Monday, September 16th, 2019


2PM - 3PM


Redeeming technology: can stuff be morally good?

Dr Mike Brownnutt, Associate Director from the Faith and Science Collaborative Research Forum of The University of Hong Kong, will visit the United Nations University Institute on Computing and Society (UNU-CS)to give a talk on ethics in technology development.

We are used to the idea that people can be good or bad, but it is less obvious to see how an inanimate object –without desire or volition – can be morally good or bad. This talk, therefore, considers what it means to redeem, or even need to redeem, a thing. The things people make, from guns to phones to Coke cans, are designed to be used in particular ways. This inbuilt purpose is not value-free, and predisposes objects – deliberately or inadvertently – to be used in ways which are morally value-laden: you can use a gun as a paperweight, but you are using it wrong. The engineers and scientists who develop new technologies are in a unique position and have a unique responsibility, to be aware of the moral dimension of their work. This awareness can open new vistas for research. It enables us to move beyond the usual puzzles of finding how to make something faster, lighter, or cheaper, and ask how to make something which is, morally speaking, good.

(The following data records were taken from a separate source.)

Estimates, from a fitted model

ML-estimated volume per atom [Å³/atom]:
LiSrPC2O6: 12.58
Na3TaS4 (sodium tantalum sulfide): 22.9
Tm-Co-Pd compound Tm4Co3Pd: 18.73
SrNd2PdS5: 22.3
H2LiFeC6N6 (P2_1/c): 13.68
Pm2Tm2W2Cl2O11: 14.38
NbPtSb (niobium platinum antimonide): 20.1
Ga5ClO10: 12.43
MnAg2RhF7 (manganese silver rhodium fluoride): 13.79
MnH4CSN: 11.53
Y5Ti2B6: 16.02
RbNb3CuF9 (rubidium niobium copper fluoride): 14.13
Pr5B4C5: 15.08
NaNd2TeO6: 13.42
Rb2Al2B2S7: 25.1
Y3Si6Ir20 (Fm-3m): 15.10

| formula | symmetry | theory | conduction-band effective mass [m_0] |
|---|---|---|---|
| monoclinic BiSe<sub>3</sub>Y | P2<sub>1</sub>/m | ML-r²SCAN+rVV10 | 0.53 |
| rhombohedral OTe<sub>3</sub> | R3 | ML-r²SCAN+rVV10 | 0.40 |
| SrIn2As2 | P2/m | ML-r²SCAN+rVV10 | 0.102 |
| trigonal ordered In<sub>0.5</sub>Al<sub>0.5</sub>S | P3m1 | ML-r²SCAN+rVV10 | 0.43 |
| monoclinic Cs<sub>3</sub>InS<sub>6</sub>Sc<sub>2</sub> | C2/m | ML-r²SCAN+rVV10 | 0.67 |
| Co3W2O5(OH)4 | P31m | ML-r²SCAN+U+rVV10 | 3.3 |
| monoclinic MnZrF<sub>6</sub>·5H<sub>2</sub>O | C2 | ML-r²SCAN+U+rVV10 | 20.7 |
| K2MgMo3O8 | Cm | ML-r2SCAN meta-GGA | 8.1 |
| monoclinic AuCa<sub>4</sub>Sb<sub>3</sub> | P2<sub>1</sub>/c | ML-r2SCAN meta-GGA | 0.75 |
| monoclinic GaO<sub>6</sub>ScTiZn | P2<sub>1</sub>/m | ML-r²SCAN+rVV10 | 2.34 |
| tetragonal CaH<sub>18</sub>Ru<sub>3</sub>Sr<sub>5</sub> | I-4m2 | ML-r2SCAN meta-GGA | 1.02 |
| orthorhombic Ba<sub>2</sub>PbTe<sub>3</sub> | Immm | ML-r²SCAN+rVV10 | 0.277 |
| orthorhombic F<sub>5</sub>KTl<sub>2</sub>Zn | Immm | ML-r2SCAN meta-GGA | 0.65 |
| tetragonal F<sub>9</sub>NdSr<sub>3</sub> | P4mm | ML-r2SCAN meta-GGA | 0.76 |
| tetragonal LiLuMo<sub>2</sub>O<sub>8</sub> | I-4 | ML-r2SCAN meta-GGA | 2.53 |
| monoclinic Br<sub>4</sub>I<sub>3</sub>PdRb<sub>2</sub>Te | P2<sub>1</sub>/m | ML-r²SCAN+rVV10 | 0.86 |
| monoclinic lanthanum diarsenide | P2<sub>1</sub>/c | ML-r²SCAN+rVV10 | 0.40 |
| CaMgSnF6 | P312 | ML-r2SCAN meta-GGA | 0.82 |
| monoclinic As<sub>3</sub>Mn<sub>3</sub>NiO<sub>15</sub>Rh | P2<sub>1</sub>/c | ML-r²SCAN+U | 2.32 |
| Ba5Cu3O12Cl | P63/m | ML-r2SCAN meta-GGA | 6.2 |
| monoclinic HfP<sub>6</sub>Sr<sub>3</sub>Th<sub>2</sub> | C2/m | ML-r²SCAN+rVV10 | 0.265 |
| monoclinic Br<sub>8</sub>InSr<sub>2</sub>Tl | P2/m | ML-r²SCAN+U | 1.03 |
| orthorhombic AsCd<sub>2</sub>ClO<sub>4</sub> | Pbcm | ML-r2SCAN meta-GGA | 0.32 |
| Mg3Zr2O7 | Cmcm | ML-r2SCAN meta-GGA | 0.94 |
| BiOCl | Pmmn | ML-r²SCAN+U+rVV10 | 0.37 |
| tetragonal Na<sub>6</sub>O<sub>18</sub>Sb<sub>4</sub>U<sub>3</sub> | P4/mmm | ML-r2SCAN meta-GGA | 19.4 |
| monoclinic AgO<sub>6</sub>Si<sub>2</sub>V | C2/m | ML-r²SCAN+U | 20.6 |
| monoclinic PSe<sub>3</sub>Te | P2<sub>1</sub>/c | ML-r²SCAN+rVV10 | 0.85 |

Dr Mike Brownnutt obtained his first Master’s degree (MSci in physics) and his Ph.D. (in experimental quantum mechanics) from Imperial College London. Following this, he moved to Innsbruck, Austria, for eight years, firstly as a post-doctoral researcher and later as an Assistant Professor. He wrote his habilitation based on his research there, which centered on developing scalable architectures for quantum computers. Throughout this work, he held an abiding interest in the relationship between science and religion. He completed his second Master’s degree (MA in theology from the University of Chester) considering how faith is understood by various parties in discourse on the relationship between Christianity and science. Since 2015 he has worked at the University of Hong Kong, where he is Associate Director of the Faith and Science Collaborative Research Forum. His research focuses on the interrelationship between science and religion, particularly in Asian contexts.